TASK OBJECTIVE → What you give back should be exactly the opening lines of the data, ending with the line that contains "HSE06 (our DFT" and including it.

INFORMATION SUPPLIED →
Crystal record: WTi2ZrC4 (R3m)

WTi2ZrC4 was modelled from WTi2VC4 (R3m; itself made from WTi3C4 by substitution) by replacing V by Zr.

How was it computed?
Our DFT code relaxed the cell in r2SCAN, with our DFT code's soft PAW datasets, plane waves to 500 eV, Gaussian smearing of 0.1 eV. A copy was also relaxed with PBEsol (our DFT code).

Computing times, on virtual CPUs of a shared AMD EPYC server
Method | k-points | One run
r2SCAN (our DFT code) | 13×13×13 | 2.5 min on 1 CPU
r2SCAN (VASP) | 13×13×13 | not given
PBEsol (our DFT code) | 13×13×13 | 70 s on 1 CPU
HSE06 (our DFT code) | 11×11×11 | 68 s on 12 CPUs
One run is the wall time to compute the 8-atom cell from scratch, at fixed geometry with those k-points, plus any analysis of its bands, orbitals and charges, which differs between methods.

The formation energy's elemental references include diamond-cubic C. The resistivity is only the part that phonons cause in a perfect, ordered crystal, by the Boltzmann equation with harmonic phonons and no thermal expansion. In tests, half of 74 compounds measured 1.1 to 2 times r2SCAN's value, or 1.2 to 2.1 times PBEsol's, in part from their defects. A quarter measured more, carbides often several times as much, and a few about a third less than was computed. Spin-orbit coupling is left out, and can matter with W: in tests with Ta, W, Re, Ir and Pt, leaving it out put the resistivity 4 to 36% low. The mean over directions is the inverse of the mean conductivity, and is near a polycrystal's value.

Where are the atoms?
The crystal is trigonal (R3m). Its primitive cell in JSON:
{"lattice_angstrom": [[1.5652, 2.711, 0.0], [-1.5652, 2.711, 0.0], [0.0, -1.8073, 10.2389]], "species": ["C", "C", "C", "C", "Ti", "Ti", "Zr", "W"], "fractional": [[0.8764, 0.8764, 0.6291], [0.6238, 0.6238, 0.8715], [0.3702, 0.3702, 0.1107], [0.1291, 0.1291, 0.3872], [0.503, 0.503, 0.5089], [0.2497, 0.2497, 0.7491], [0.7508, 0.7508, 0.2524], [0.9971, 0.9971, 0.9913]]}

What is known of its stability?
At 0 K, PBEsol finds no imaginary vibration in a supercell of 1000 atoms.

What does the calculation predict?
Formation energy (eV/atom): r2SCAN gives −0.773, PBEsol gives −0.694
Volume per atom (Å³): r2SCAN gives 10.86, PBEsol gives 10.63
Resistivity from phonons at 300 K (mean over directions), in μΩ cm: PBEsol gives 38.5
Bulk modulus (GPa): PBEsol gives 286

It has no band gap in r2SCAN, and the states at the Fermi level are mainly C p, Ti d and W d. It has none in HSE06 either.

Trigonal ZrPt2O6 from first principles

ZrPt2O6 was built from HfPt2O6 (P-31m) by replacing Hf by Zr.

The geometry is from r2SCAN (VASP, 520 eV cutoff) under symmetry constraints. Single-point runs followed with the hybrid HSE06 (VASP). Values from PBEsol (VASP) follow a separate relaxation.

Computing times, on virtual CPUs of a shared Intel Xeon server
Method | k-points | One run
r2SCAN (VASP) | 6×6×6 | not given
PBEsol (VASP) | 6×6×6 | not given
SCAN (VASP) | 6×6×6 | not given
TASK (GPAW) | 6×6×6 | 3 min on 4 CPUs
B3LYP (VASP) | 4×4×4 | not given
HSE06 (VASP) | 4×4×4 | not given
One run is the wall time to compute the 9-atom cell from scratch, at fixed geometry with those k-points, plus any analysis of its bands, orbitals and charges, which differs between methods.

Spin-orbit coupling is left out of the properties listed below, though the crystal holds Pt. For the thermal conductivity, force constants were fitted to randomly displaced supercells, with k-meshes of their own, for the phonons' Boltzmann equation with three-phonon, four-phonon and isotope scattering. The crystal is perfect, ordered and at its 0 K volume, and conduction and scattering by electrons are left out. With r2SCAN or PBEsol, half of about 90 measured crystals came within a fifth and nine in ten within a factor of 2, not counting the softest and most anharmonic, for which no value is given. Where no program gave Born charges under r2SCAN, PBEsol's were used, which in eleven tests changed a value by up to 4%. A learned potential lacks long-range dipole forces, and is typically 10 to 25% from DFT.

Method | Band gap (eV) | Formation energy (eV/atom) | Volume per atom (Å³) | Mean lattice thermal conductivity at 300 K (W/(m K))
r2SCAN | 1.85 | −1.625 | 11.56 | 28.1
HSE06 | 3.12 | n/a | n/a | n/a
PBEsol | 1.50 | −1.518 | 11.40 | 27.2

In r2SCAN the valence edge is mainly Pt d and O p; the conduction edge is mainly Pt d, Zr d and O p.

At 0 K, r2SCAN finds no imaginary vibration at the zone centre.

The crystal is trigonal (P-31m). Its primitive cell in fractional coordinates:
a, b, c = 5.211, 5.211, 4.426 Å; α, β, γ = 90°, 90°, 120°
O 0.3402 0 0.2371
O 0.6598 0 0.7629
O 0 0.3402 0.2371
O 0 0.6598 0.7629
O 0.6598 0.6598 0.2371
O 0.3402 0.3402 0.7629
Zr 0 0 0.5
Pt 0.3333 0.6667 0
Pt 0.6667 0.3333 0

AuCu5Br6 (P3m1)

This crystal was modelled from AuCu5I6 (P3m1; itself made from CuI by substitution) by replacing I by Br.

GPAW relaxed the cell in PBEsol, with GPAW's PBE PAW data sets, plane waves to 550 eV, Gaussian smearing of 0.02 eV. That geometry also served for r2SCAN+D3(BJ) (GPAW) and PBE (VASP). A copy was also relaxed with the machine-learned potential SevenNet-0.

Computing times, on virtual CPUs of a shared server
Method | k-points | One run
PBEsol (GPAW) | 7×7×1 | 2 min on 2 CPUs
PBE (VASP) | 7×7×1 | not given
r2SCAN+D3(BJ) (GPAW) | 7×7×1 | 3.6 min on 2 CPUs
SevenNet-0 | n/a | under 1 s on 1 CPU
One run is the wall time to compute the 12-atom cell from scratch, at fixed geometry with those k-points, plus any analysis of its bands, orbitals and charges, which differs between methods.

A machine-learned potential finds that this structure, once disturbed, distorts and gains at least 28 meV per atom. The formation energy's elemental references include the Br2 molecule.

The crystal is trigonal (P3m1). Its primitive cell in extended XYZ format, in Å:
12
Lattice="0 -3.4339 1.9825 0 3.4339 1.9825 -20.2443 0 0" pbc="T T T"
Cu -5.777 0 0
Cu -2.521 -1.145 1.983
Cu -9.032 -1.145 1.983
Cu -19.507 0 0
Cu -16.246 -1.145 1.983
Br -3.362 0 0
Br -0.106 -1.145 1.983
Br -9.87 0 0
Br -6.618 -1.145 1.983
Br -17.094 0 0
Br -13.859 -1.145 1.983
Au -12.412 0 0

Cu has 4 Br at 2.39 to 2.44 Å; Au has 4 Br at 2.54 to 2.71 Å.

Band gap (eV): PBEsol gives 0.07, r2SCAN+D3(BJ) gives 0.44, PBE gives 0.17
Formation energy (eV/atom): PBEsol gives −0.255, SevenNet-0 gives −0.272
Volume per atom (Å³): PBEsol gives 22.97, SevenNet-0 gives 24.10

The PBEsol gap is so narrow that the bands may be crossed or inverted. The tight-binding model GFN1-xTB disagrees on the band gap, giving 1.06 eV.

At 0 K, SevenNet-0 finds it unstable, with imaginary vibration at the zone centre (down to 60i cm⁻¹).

RESULT OF THE EXERCISE →
Crystal record: WTi2ZrC4 (R3m)

WTi2ZrC4 was modelled from WTi2VC4 (R3m; itself made from WTi3C4 by substitution) by replacing V by Zr.

How was it computed?
Our DFT code relaxed the cell in r2SCAN, with our DFT code's soft PAW datasets, plane waves to 500 eV, Gaussian smearing of 0.1 eV. A copy was also relaxed with PBEsol (our DFT code).

Computing times, on virtual CPUs of a shared AMD EPYC server
Method | k-points | One run
r2SCAN (our DFT code) | 13×13×13 | 2.5 min on 1 CPU
r2SCAN (VASP) | 13×13×13 | not given
PBEsol (our DFT code) | 13×13×13 | 70 s on 1 CPU
HSE06 (our DFT code) | 11×11×11 | 68 s on 12 CPUs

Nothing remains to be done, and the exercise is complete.